→ Brief A: Decide whether each of these statements agrees with the passage on babies and their feelings, answering yes or no and quoting exactly the words that settle it: (i) a baby's personality is already fully formed; (ii) Blake is aware of a hating and envying side of the relationship; (iii) a baby whose adults' care goes beyond managing its appetites and distresses will be free of misery and terror.
→ Brief B: According to the passage on babies and their feelings, into what are memories of bliss converted?

[[ Text block, beginning ]]

How mysterious a baby is, its personality still largely potential, and how helpless. Yet how powerfully it reaches out to us and touches the heart – for sustenance and for the relief of its distresses, but also for recognition.
‘What shall I call thee?
“I happy am,
Joy is my name”.’

A baby seems to reach out for validation and confirmation that it is already a person. And we respond.
‘Thou dost smile;
I sing the while,
Sweet joy befall thee!

Pretty joy!
Sweet joy, but two days old;
Sweet joy I call thee.’

Sweet joy I call thee – we respond and recognize and validate.
Blake celebrates the lovely and loving side of infant and adult. But he also knows of the despairing, devastated, hating, and envying side of the relationship.
‘Oh rose thou art sick.
The invisible worm
That flies in the night
In the howling storm:

Has found out thy bed
Of crimson joy;
And his dark secret love
Does thy life destroy.’
(The Sick Rose)

Joy, but also fear, pain, loss, and hate, may be a baby’s everyday experiences. How can it manage such feelings, helpless as it is? It cannot – that is what the adult is for. The fortunate infant has adults whose care goes beyond managing its appetites and distresses. Such a baby will still be subject to misery and terror – we all are – but it will meet them in a context of love and acceptance. Its pains and rages will be surrounded, contained, and modified by memories of joy and bliss, and by expectations of more happiness to come. Indeed, I shall argue that memories of bliss are converted into expectations of bliss, as also, alas, memories of distress turn into expectations of more grief. Good memories give a baby a better chance of continuing to feel appealing and acceptable in all circumstances, in sorrow as well as joy, when it is bad as well as when it is good.

[[ Text block, end ]]
[[ Records provided, beginning ]]

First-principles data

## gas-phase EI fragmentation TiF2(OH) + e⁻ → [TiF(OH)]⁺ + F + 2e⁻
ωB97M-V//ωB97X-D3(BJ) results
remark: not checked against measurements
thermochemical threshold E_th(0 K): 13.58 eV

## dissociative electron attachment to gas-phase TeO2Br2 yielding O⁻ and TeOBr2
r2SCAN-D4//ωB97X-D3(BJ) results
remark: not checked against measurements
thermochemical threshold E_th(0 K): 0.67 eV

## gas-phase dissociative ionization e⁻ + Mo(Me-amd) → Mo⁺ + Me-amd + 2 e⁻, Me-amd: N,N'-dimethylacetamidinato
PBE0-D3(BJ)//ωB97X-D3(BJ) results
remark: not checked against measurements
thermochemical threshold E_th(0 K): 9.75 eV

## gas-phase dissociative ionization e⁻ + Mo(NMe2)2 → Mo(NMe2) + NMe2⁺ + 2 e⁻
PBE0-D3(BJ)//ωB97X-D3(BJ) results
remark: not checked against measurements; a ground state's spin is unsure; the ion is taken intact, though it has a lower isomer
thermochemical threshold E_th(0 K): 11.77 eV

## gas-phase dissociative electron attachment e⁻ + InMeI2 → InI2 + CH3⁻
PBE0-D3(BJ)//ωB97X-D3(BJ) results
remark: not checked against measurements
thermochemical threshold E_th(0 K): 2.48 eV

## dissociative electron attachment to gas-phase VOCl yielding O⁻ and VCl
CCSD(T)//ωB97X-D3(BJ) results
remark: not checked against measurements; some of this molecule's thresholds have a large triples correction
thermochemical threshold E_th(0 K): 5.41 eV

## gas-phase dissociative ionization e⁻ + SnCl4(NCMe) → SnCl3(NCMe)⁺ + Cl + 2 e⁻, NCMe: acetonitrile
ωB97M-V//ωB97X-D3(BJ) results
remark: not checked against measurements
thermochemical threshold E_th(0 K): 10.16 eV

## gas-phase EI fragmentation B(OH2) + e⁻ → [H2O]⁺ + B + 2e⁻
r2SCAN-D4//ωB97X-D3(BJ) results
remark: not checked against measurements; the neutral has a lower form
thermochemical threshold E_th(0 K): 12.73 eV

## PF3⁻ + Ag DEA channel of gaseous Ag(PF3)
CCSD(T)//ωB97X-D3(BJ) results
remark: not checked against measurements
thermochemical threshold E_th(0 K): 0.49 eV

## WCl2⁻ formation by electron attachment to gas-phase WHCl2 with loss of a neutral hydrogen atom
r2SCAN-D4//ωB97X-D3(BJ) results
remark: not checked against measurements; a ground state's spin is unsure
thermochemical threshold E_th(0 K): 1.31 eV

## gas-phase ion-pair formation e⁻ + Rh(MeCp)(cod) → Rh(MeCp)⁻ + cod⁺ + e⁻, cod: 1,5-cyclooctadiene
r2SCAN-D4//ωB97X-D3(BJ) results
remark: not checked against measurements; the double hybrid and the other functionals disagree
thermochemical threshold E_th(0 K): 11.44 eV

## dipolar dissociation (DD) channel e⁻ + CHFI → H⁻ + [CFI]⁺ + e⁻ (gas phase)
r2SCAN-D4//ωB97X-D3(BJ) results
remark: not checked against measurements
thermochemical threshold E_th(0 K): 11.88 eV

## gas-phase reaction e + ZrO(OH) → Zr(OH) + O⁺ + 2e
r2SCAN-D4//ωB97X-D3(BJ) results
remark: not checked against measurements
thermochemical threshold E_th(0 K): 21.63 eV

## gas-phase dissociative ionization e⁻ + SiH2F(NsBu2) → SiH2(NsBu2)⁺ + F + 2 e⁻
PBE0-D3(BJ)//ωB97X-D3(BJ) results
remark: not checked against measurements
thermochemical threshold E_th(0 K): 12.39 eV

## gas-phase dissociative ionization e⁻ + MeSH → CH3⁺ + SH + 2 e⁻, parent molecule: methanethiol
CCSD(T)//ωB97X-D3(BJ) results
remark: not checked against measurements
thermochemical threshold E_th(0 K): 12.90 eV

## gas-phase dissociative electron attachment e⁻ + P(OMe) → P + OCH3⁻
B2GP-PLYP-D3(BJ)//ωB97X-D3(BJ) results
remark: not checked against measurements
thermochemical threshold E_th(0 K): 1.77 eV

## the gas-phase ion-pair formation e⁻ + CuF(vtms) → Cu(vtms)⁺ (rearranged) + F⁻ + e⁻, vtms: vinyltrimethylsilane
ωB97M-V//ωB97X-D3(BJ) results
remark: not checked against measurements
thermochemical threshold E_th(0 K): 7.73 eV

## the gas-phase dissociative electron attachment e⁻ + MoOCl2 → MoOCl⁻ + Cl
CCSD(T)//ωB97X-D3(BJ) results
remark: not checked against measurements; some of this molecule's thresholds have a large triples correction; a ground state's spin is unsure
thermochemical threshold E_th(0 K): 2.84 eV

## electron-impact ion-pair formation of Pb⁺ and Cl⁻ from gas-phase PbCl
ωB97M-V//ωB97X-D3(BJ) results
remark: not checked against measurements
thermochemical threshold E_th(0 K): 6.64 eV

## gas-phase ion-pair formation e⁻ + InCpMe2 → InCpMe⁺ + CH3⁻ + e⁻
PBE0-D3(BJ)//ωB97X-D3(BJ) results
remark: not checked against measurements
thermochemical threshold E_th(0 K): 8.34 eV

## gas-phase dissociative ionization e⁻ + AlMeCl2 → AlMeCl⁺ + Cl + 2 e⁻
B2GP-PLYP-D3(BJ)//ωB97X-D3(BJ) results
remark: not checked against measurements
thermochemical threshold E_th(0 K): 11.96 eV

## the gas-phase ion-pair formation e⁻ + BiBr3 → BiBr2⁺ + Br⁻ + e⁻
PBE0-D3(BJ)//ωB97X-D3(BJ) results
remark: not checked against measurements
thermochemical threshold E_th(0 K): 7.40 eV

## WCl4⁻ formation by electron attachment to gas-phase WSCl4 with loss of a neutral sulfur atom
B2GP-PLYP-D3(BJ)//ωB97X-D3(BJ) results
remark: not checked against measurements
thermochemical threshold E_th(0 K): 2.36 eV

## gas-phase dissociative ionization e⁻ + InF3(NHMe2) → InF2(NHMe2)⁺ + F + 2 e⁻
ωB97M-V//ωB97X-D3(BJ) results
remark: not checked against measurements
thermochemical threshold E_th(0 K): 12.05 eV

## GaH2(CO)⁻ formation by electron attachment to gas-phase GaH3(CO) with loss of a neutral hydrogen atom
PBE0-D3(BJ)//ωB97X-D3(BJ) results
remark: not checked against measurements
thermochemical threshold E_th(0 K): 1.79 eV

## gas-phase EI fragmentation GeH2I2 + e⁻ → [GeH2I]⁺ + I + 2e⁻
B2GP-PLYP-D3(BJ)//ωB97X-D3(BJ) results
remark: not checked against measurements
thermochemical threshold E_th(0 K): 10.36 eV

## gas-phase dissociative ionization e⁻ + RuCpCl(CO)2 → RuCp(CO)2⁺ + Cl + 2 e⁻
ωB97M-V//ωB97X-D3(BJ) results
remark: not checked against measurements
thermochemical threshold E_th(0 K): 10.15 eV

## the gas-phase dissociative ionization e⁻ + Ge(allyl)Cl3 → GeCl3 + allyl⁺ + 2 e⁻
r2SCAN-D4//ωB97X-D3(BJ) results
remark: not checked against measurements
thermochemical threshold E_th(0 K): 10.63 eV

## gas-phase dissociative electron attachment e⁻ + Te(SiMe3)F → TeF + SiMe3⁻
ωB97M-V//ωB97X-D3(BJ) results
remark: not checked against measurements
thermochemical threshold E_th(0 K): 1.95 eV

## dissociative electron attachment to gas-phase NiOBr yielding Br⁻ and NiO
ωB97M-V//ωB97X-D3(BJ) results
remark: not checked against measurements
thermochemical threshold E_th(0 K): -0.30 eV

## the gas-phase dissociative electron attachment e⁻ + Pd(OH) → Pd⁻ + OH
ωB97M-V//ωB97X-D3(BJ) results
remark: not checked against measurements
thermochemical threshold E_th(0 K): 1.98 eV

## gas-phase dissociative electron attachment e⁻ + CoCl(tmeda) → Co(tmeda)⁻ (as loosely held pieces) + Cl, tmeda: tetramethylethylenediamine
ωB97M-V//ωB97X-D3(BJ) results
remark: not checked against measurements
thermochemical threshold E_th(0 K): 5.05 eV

[[ Records provided, end ]]

→ Answer area A:
(i) No: "its personality still largely potential".
(ii) Yes: "he also knows of the despairing, devastated, hating, and envying side of the relationship".
(iii) No: "Such a baby will still be subject to misery and terror".

→ Answer area B: Expectations of bliss.